Question

A possible mechanism for the overall reaction Br2 (g) + 2NO (g) → 2NOBr (g) is NO (g) + Br2 (g) rightwards arrow with k space 1 on top leftwards arrow for k minus 1 of NOBr2 (g) (fast) NOBr2 (g) + NO (g) rightwards arrow with k subscript 2 on top 2NOBr (slow) The rate law for formation of NOBr based on this mechanism is rate = ________.

Answer 1

Answer : The rate law for formation of NOBr based on this mechanism is, $\frac{k_1\times k_2}{k_1^-}[Br_2][NO]^2$

Explanation :

The overall reaction is:

$Br_2(g)+2NO(g)\rightleftharpoons 2NOBr(g)$

Rate law = $k[Br_2][NO]^2$

The first step of the overall reaction is:

$NO(g)+Br_2(g)\overset{k_1}{\rightarrow} NOBr_2(g)$

$NO(g)+Br_2(g)\overset{k_1^-}{\leftarrow} NOBr_2(g)$

Rate law 1 = $k_1[Br_2][NO]$

Rate law 2 = $k_1^-[NOBr_2]$

The second step of the overall reaction is:

$NOBr_2(g)+NO(g)\overset{k_2}{\rightarrow} 2NOBr$

Rate law 3 = $k_2[NOBr_2][NO]$

Now rate law of overall reaction can be obtained as follows.

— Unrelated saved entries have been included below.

Calculated properties

Q: What does DFT (r2SCAN) give for Ba3Cu2P4 [C2/m]?
A: The nearest-neighbour bond length d(Cu–P) is 2.31 Å, the nearest-neighbour bond length d(Ba–Cu) is 3.26 Å and the nearest-neighbour bond length d(Ba–P) is 3.28 Å.

Task: estimate the r2SCAN shifted to the HSE06 gap result for Ce2AuP2O [P-1].
Answer: refractive index n for 589 nm light polarised at 42° to the c axis 3.68, refractive index at 589 nm for light polarized at 50° to b 3.91 and index of refraction at 5° to the a-axis for a wavelength of 589 nm 4.27

Q: What does DFT (r2SCAN) give for VFe2Pt [P4/mmm]?
A: The electric field gradient V_zz at V is 1.34 ×10²¹ V/m², the asymmetry parameter η of the V EFG tensor is 0.00, the magnitude of the V quadrupole coupling constant is 1.68 MHz, the highest zero-field quadrupole resonance frequency of the V nuclei is 0.360 MHz, the electric field gradient V_zz at Fe is 1.78 ×10²¹ V/m² and the asymmetry parameter η of the Fe EFG tensor is 0.32.

Task: estimate the DFT (r2SCAN) result for CrPd4Pt3 [Immm].
Answer: elastic modulus c44 81.4 GPa, elastic modulus c55 93.0 GPa and elastic modulus c66 84.9 GPa

Task: estimate the r2SCAN+rVV10 result for Cs2Cu2Te3 [P-1].
Answer: electron effective mass m_n* (density of states) 0.97 m_e, conduction band effective density of states N_c at 300 K 2.4e+19 cm^-3, energy difference between the first and second conduction bands 1.73 eV, m_h 1.4 m_e, density of states effective mass of holes 3.0 m_e and effective density of states in the valence band at 300 K 1.3e+20 cm^-3

Task: estimate the DFT (r2SCAN) result for the 237Np Mössbauer spectrum of Na4NpS5 [I4/m].
Answer: Np isomer shift δ (vs. NpAl2) -32 mm/s

Task: estimate the r2SCAN+rVV10 result for Tl5PSe4Br2 [Amm2].
Answer: E_form -0.5 eV atom⁻¹

Task: estimate the DFT (r2SCAN) result for ErFe2Si2 [I4/mmm].
Answer: electric field gradient V_zz at Fe -0.83 ×10²¹ V/m², asymmetry parameter η of the Fe EFG tensor 0.00, electric field gradient V_zz at Si 1.26 ×10²¹ V/m² and asymmetry parameter η of the Si EFG tensor 0.00

Q: What does DFT (r2SCAN) give for V4Rh3Ir [Pmc21]?
A: The E_form is -0.5 eV atom⁻¹.

Q: What does DFT (r2SCAN) give for Sr3Pt3In [C2/m]?
A: The DOS at E_F with SOC is 0.37 per eV per atom.

Task: estimate the DFT (r2SCAN) result for Mg4Ni5Sb4 [R3m].
Answer: ε_2 at 3 eV excluding the intraband (Drude) term 17 and ε_2 at 5 eV excluding the intraband (Drude) term 9.4

Task: estimate the DFT (r2SCAN) result for EuZnSbF [P4/nmm].
Answer: E_form -1.9 eV atom⁻¹

Q: What does DFT (r2SCAN) give for Pt5Sn [R32]?
A: The free-carrier plasma frequency is 4.94 eV, the v_F,rms is 4.68 ×10⁵ m/s, the ρ_0λ product is 9.77 ×10⁻¹⁶ Ω m², the plasma frequency along the direction where it is lowest is 4.19 eV, the Drude plasma energy (maximum over directions) is 5.27 eV and the product of bulk resistivity and mean free path (ρ_0λ) along the optimal axis is 8.81 ×10⁻¹⁶ Ω m².

Task: estimate the DFT (r2SCAN) result for FeIr5 [P4/mmm].
Answer: mean Bader charge on iron atoms 0.72 e and mean Bader charge on iridium atoms -0.14 e

Q: What does hybrid DFT (HSE06) give for CaPdTeO6 [P-31c]?
A: The calculated minimum vertical gap between the valence and conduction bands is 3.60 eV, the calculated fundamental gap including spin–orbit effects is 3.59 eV and the calculated smallest direct gap including spin–orbit coupling (SOC) is 3.59 eV.

Task: estimate the r2SCAN+U result for Na2CeCrF8 [P-1].
Answer: magnetic moment on the cerium atom 0.93 μ_B and magnetic moment on the chromium atom 2.40 μ_B

Q: What does DFT (r2SCAN) give for Sr3Ga3Ge2SbO14 [P321]?
A: The 4p orbital population per Ge atom (occupied states) is 1.0, the centre of gravity of the occupied Ge 4p states with respect to the top of the valence band is -3.37 eV, the 5s orbital population per Sb atom (occupied states) is 0.7, the centre of gravity of the occupied Sb 5s states with respect to the top of the valence band is -7.31 eV, the 5p orbital population per Sb atom (occupied states) is 1.1 and the centre of gravity of the occupied Sb 5p states with respect to the top of the valence band is -3.89 eV.

Task: estimate the DFT (r2SCAN) result for Ta4AuZnC2 [P-6m2].
Answer: 2p orbital population per C atom (occupied states) 3.3 and occupied C 2p band center relative to the Fermi level -5.18 eV

Q: What does DFT (r2SCAN) give for HfPdAl2 [P4/mmm]?
A: The optical absorption per unit volume of a small spherical particle in water between 400 and 700 nm is 17 μm²/μm³ and the optical absorption per unit volume of a small spherical particle in water between 700 and 1350 nm is 5.0 μm²/μm³.

Task: estimate the r2SCAN shifted to the HSE06 gap result for K4V2O3(SO4)4 [P-1].
Answer: direct absorption edge (α = 1 μm⁻¹) 3.45 eV, calculated E_onset − E_g 0.01 eV, direct absorption edge (α = 10 μm⁻¹) 3.88 eV, 589 nm absorption coefficient due to k-conserving transitions 0.00 per μm and ideal solar cell efficiency for a 0.5 μm thick absorber with direct absorption only 1.1 %

Task: estimate the DFT (r2SCAN) result for RbSrSiO3(OH) [P21].
Answer: E above hull 24 meV atom⁻¹, crystal binding energy relative to isolated atoms 5.18 eV atom⁻¹ and calculated density 3.83 g/cm³

Task: estimate the DFT (r2SCAN) result for Ba3CaLa2Cu6O13 [Cm].
Answer: a-axis hole effective mass 0.74 m_e, m_h* (∥ b) 1.1 m_e and m_h* (⊥ ab plane) 20 m_e

Task: estimate the DFT (r2SCAN) result for SrAg2 [Imma].
Answer: DOS at the Fermi level 0.35 per eV per atom

Q: What does r2SCAN+rVV10 give for C11H12OS2 [P-1]?
A: The m_e* is 12.00 m_e.

Task: estimate the r2SCAN+rVV10 shifted to the HSE06 gap result for C10H16ClNO4 [P21/m].
Answer: direct absorption edge (α = 1 μm⁻¹) 5.29 eV, calculated E_onset − E_g 0.10 eV, direct absorption edge (α = 10 μm⁻¹) 5.34 eV, 589 nm absorption coefficient due to k-conserving transitions 0.00 per μm and ideal solar cell efficiency for a 0.5 μm thick absorber with direct absorption only 0.0 %

Task: estimate the DFT (r2SCAN) result for SrZrZn4 [P6/mmm].
Answer: magnitude of the Zr quadrupole coupling constant 3.98 MHz, highest zero-field quadrupole resonance frequency of the Zr nuclei 1.20 MHz, electric field gradient V_zz at Zn 6.35 ×10²¹ V/m², asymmetry parameter η of the Zn EFG tensor 0.00, magnitude of the Zn quadrupole coupling constant 18.7 MHz and highest zero-field quadrupole resonance frequency of the Zn nuclei 5.62 MHz

Q: What does DFT (r2SCAN) give for PbTm2S4 [Pnma]?
A: The electric field gradient V_zz at Pb is -3.37 ×10²¹ V/m² and the asymmetry parameter η of the Pb EFG tensor is 0.91.

Q: What does r2SCAN+rVV10 give for KAgAl2Cl8 [R-3]?
A: The electron effective mass m_n* (density of states) is 0.48 m_e, the conduction band effective density of states N_c at 300 K is 8.3e+18 cm^-3, the energy difference between the first and second conduction bands is 1.82 eV, the m_h is 7.6 m_e, the density of states effective mass of holes is 12 m_e and the effective density of states in the valence band at 300 K is 1.1e+21 cm^-3.

Task: estimate the r2SCAN+rVV10 result for Y4SnSbN [Cmcm].
Answer: electric field gradient V_zz at Sn -4.07 ×10²¹ V/m², asymmetry parameter η of the Sn EFG tensor 0.08, electric field gradient V_zz at Sb -4.60 ×10²¹ V/m², asymmetry parameter η of the Sb EFG tensor 0.11, magnitude of the Sb quadrupole coupling constant 60.3 MHz and highest zero-field quadrupole resonance frequency of the Sb nuclei 18.1 MHz

Q: What does DFT (r2SCAN) give for Sr2Pt3ZnAs4 [P-4m2]?
A: The magnitude of the Zn quadrupole coupling constant is 2.36 MHz and the highest zero-field quadrupole resonance frequency of the Zn nuclei is 0.707 MHz.

Q: What does r2SCAN+rVV10 give for C8H16N6S2 [C2/c]?
A: The energy separation between the two highest valence bands is 0.00 eV.

Q: What does DFT (r2SCAN) give for TiCr2Si6 [C222]?
A: The 3d-projected local density of states at the Fermi level per eV per titanium atom is 0.47, the 3d-projected local density of states at the Fermi level per eV per chromium atom is 0.67 and the 3p-projected local density of states at the Fermi level per eV per silicon atom is 0.051.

Q: What does PBEsol+D3(BJ) give for a (010) slab of orthorhombic SnSiO4 (Cmmm) (slab thickness = 13.0 Å)?
A: The IP is 7.33 eV.

Q: What does revPBE+D3(BJ) give for the neutral N vacancy (site 1 of 4) in trigonal InAl3N4 (P3m1) (vs. pure elements, 32 atoms/cell) (remark: doubtful: it includes the strain energy of another functional's geometry)?
A: The formation energy E_f is 5.51 eV.

Q: What does rigid-ion Morse (force field) give for a (100) slab of monoclinic Sc2O3 (scandium sesquioxide) (C2/m) (slab thickness = 16.9 Å)?
A: The γ_surf is 1.71 J m-2.

Q: What does GGA-PBE give for baddeleyite-type NbNO (P21/c)?
A: The separation of the closest pair of atoms is 1.989 Å.

Q: What does PET-MAD-S 1.6+D3(BJ) (machine-learned potential) give for a 2D sheet of monoclinic Mo3S4Se2 (Cm) (2-layer-thick film)?
A: The cleavage energy E_cl is 0.49 J m-2.

Q: What does SevenNet-l3i5 (machine-learned potential) give for the (100) surface of YNbO4 (P21) (5.1 Å film)?
A: The γ_surf is 0.82 J m-2.

Task: estimate the r²SCAN result for a 2D sheet of BiSbSe3 (remark: doubtful).
Answer: EA 4.92 eV

Task: estimate the r²SCAN result for a (110) slab of beta-mercury(II) sulfide (F-43m) (slab thickness = 16.6 Å).
Answer: mean NN distance 2.503 Å, geometric slab thickness excluding atomic radii 15.00 Å and separation of the closest pair of atoms 2.495 Å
Simulation summary

Ba3W2O9 in #167 was studied in r2SCAN meta-GGA, where its ρ equals 7.35 g/cm³, its formation energy with respect to competing phases equals -2 meV/atom and its E_coh per atom equals 6.30 eV per atom.

Within r2SCAN, against HSE06's band edges, the point defect Zn(i) in CdAsP in #33 is found to have a donor level below the CBM of 1.22 eV and an energy separation between the deepest defect level and the nearest band edge of 0.61 eV.

Within RPBE, a (111)-oriented surface of BeAlB in #216 is found to have a DFT-RPBE adsorption energy E_ads of H of -0.46 eV.

Cd2ZnSe3 in #9 was studied in r2SCAN meta-GGA, where its volume per atom equals 26.6 Å3/atom.

Within r2SCAN meta-GGA, Ru2Be2Al in #139 (remark: the magnetic order is undecided) is found to have a net spin moment of 0.00 Bohr magnetons per atom.

Within r2SCAN+rVV10, a (101)-oriented surface of EuZn2Sn2 in #129 is found to have a workfunction of 3.27 eV.

Within r2SCAN+rVV10, Ag2HgSiTe2S2 in #5 is found to have a bulk modulus B of 43 GPa.

Pr3TaO4Cl6 in #176 was studied in r2SCAN+rVV10, where its volume per atom equals 19.9 Å3/atom.

Within r2SCAN+rVV10, Ca3CuAg in Pmc21 is found to have a shear modulus G of 14 GPa and a Young's modulus (Y) of 37 GPa.

Hf3InB2 in #194 was studied in r2SCAN meta-GGA, where its net spin moment equals 0.00 Bohr magnetons per atom.

Within GGA-PBEsol, PbZrO4 in #13 is found to have a shear modulus G of 56 GPa and a Young's modulus (Y) of 149 GPa.

Zn4MnTe4Se in #82 was studied in r2SCAN+rVV10, where its formation energy equals -0.57 eV per atom.

Within r2SCAN meta-GGA, a (111)-oriented surface of CaCu in #63 is found to have a surface energy of 0.74 J m-2.

A (10-17)-oriented surface of Ti2CO in #166 was studied in r2SCAN meta-GGA, where its surface energy equals 1.81 J m-2.

Ta2NbC2 in R-3m was studied in GGA-PBEsol, where its net spin moment equals 0.00 Bohr magnetons per atom.

When Ga (Cmce) is measured, the volume is 19.59 Å³/atom (diffraction). Ga in #64 (spin polarization neglected) was studied in r2SCAN+rVV10, where its volume per atom equals 18.9 Å3/atom.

First-principles data

We ran DFT-PBEsol on UAsS(100) [I4/mmm] (7.6 Å thin film) and found that its mean distance to the nearest neighbour is 2.667 Å, its distance between the film's outermost nuclei is 6.527 Å and its shortest distance between two atoms is 2.525 Å. We ran DFT-PBEsol on the (100) surface of Ag2AlBSe4 [I-4] (5.8 Å film) and found that its mean distance to the nearest neighbour is 2.176 Å, its distance between the film's outermost nuclei is 7.144 Å and its shortest distance between two atoms is 1.873 Å. When MgLaAgSi2(100) [I-4m2] (4.2 Å thin film) is calculated with DFT (r2SCAN), the mean distance to the nearest neighbour is 2.586 Å, the distance between the film's outermost nuclei is 3.315 Å and the shortest distance between two atoms is 2.367 Å. When LaIr4Ge6(001) [I-42m] (8.9 Å thin film) is calculated with DFT (r2SCAN), the mean distance to the nearest neighbour is 2.504 Å, the distance between the film's outermost nuclei is 8.309 Å and the shortest distance between two atoms is 2.402 Å. We ran hybrid DFT (HSE06) on CdGa2HfO6(10-10) [P-3m1] (8.9 Å thin film) and found that its mean distance to the nearest neighbour is 1.941 Å, its distance between the film's outermost nuclei is 8.086 Å and its shortest distance between two atoms is 1.751 Å. When Ti5MoC6(010) [C2/m] (13.7 Å thin film) is calculated with DFT (r2SCAN), the mean distance to the nearest neighbour is 2.093 Å, the distance between the film's outermost nuclei is 12.16 Å and the shortest distance between two atoms is 2.022 Å. We ran DFT-PBEsol on a film with its surfaces parallel to the (001) planes of calcium iridate (ca. 10 Å thick, outermost oxygen exchanged for sulfur) and found that its mean distance to the nearest neighbour is 2.049 Å, its height between the outermost atoms is 12.13 Å and its distance from a replaced site to the nearest atom of the rest of the film is 2.166 Å. When the (100) surface of PbS2 [Pnnm] (10.8 Å film) is calculated with hybrid DFT (HSE06), the mean distance to the nearest neighbour is 2.290 Å, the distance between the film's outermost nuclei is 9.407 Å and the shortest distance between two atoms is 2.060 Å. We ran DFT (r2SCAN) on Ti2CoGa(110) [P4/mmm] (7.8 Å thin film) and found that its mean distance to the nearest neighbour is 2.520 Å, its distance between the film's outermost nuclei is 6.016 Å and its shortest distance between two atoms is 2.450 Å. When CoAgCu4(110) [P4mm] (3.7 Å thin film) is calculated with DFT (r2SCAN), the mean distance to the nearest neighbour is 2.431 Å, the distance between the film's outermost nuclei is 2.159 Å and the shortest distance between two atoms is 2.286 Å. When an atomically thin sheet of Hf2TaSn2Se10 [C2/m] (1 ML) is calculated with r2SCAN+D3(BJ), the mean distance to the nearest neighbour is 2.637 Å, the height between the outermost atoms is 3.216 Å, the lattice constant a is 3.725 Å and the lattice constant b is 33.28 Å. When Ni2Cu2Al3(11-20) [R3m] (4.0 Å thin film) is calculated with DFT (r2SCAN), the mean distance to the nearest neighbour is 2.416 Å, the distance between the film's outermost nuclei is 2.969 Å and the shortest distance between two atoms is 2.337 Å. When Zr2Sn(001) [Pnma] (13.7 Å thin film) is calculated with DFT (r2SCAN), the mean distance to the nearest neighbour is 2.976 Å, the distance between the film's outermost nuclei is 12.27 Å and the shortest distance between two atoms is 2.895 Å. We ran DFT (r2SCAN) on the (010) surface of InGaAsSb [Cm] (6.5 Å film) and found that its mean distance to the nearest neighbour is 2.555 Å, its distance between the film's outermost nuclei is 5.156 Å and its shortest distance between two atoms is 2.431 Å. We ran hybrid DFT (HSE06) on the (010) surface of Cs2SnHg2Te4 [C2/m] (9.4 Å film) and found that its mean distance to the nearest neighbour is 2.989 Å, its distance between the film's outermost nuclei is 7.869 Å and its shortest distance between two atoms is 2.627 Å. When Zr4CuSe4S4(001) [F-43m] (15.6 Å thin film) is calculated with DFT (r2SCAN), the mean distance to the nearest neighbour is 2.501 Å, the distance between the film's outermost nuclei is 13.35 Å and the shortest distance between two atoms is 2.324 Å. We ran DFT (r2SCAN) on YRhAl4Ge2(11-20) [R-3m] (10.2 Å thin film) and found that its mean distance to the nearest neighbour is 2.546 Å, its distance between the film's outermost nuclei is 8.552 Å and its shortest distance between two atoms is 2.421 Å. We ran DFT-PBEsol on a film with its surfaces parallel to the (100) planes of LaAuInGa2 (film thickness ca. 9 Å, Miller indices {100} in the underlying tetragonal lattice, Al substitution at the outermost Ga positions) and found that its mean distance to the nearest neighbour is 2.736 Å, its height between the outermost atoms is 7.173 Å and its distance from a replaced site to the nearest atom of the rest of the film is 2.557 Å. When V3Si2(100) [P4/mbm] (6.3 Å thin film) is calculated with DFT (r2SCAN), the mean distance to the nearest neighbour is 2.422 Å, the distance between the film's outermost nuclei is 5.087 Å and the shortest distance between two atoms is 2.402 Å. We ran DFT (r2SCAN) on TiAuZn2(110) [F-43m] (6.6 Å thin film) and found that its mean distance to the nearest neighbour is 2.628 Å, its distance between the film's outermost nuclei is 5.222 Å and its shortest distance between two atoms is 2.599 Å. We ran DFT-PBEsol on a film with its surfaces parallel to the (001) planes of AuBiO2 (~12 Å thick, indexed on the ordered crystal's axes, outermost Bi replaced by Y) and found that its mean distance to the nearest neighbour is 2.048 Å, its height between the outermost atoms is 9.679 Å and its distance from a replaced site to the nearest atom of the rest of the film is 2.104 Å. When HfNbWC3(11-20) [P3m1] (4.7 Å thin film) is calculated with DFT (r2SCAN), the mean distance to the nearest neighbour is 2.124 Å, the distance between the film's outermost nuclei is 3.204 Å and the shortest distance between two atoms is 2.039 Å. When GdTlSe2(11-20) [R-3m] (4.1 Å thin film) is calculated with DFT-PBEsol, the mean distance to the nearest neighbour is 2.808 Å, the distance between the film's outermost nuclei is 2.129 Å and the shortest distance between two atoms is 2.716 Å. We ran hybrid DFT (HSE06) on ordered Cs0.5K0.5C(010) [Pnma] (8.8 Å thin film) and found that its mean distance to the nearest neighbour is 2.137 Å, its distance between the film's outermost nuclei is 6.063 Å and its shortest distance between two atoms is 1.257 Å.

We are multiplying rate law 1 and rate law 3 and dividing by rate law 2, we get:

Rate law = $\frac{[k_1[Br_2][NO]]\times [k_2[NOBr_2][NO]]}{[k_1^-[NOBr_2]]}$

Rate law = $\frac{k_1\times k_2}{k_1^-}[Br_2][NO]^2$

Rate law = $k[Br_2][NO]^2$

The rate law for formation of NOBr based on this mechanism is, $\frac{k_1\times k_2}{k_1^-}[Br_2][NO]^2$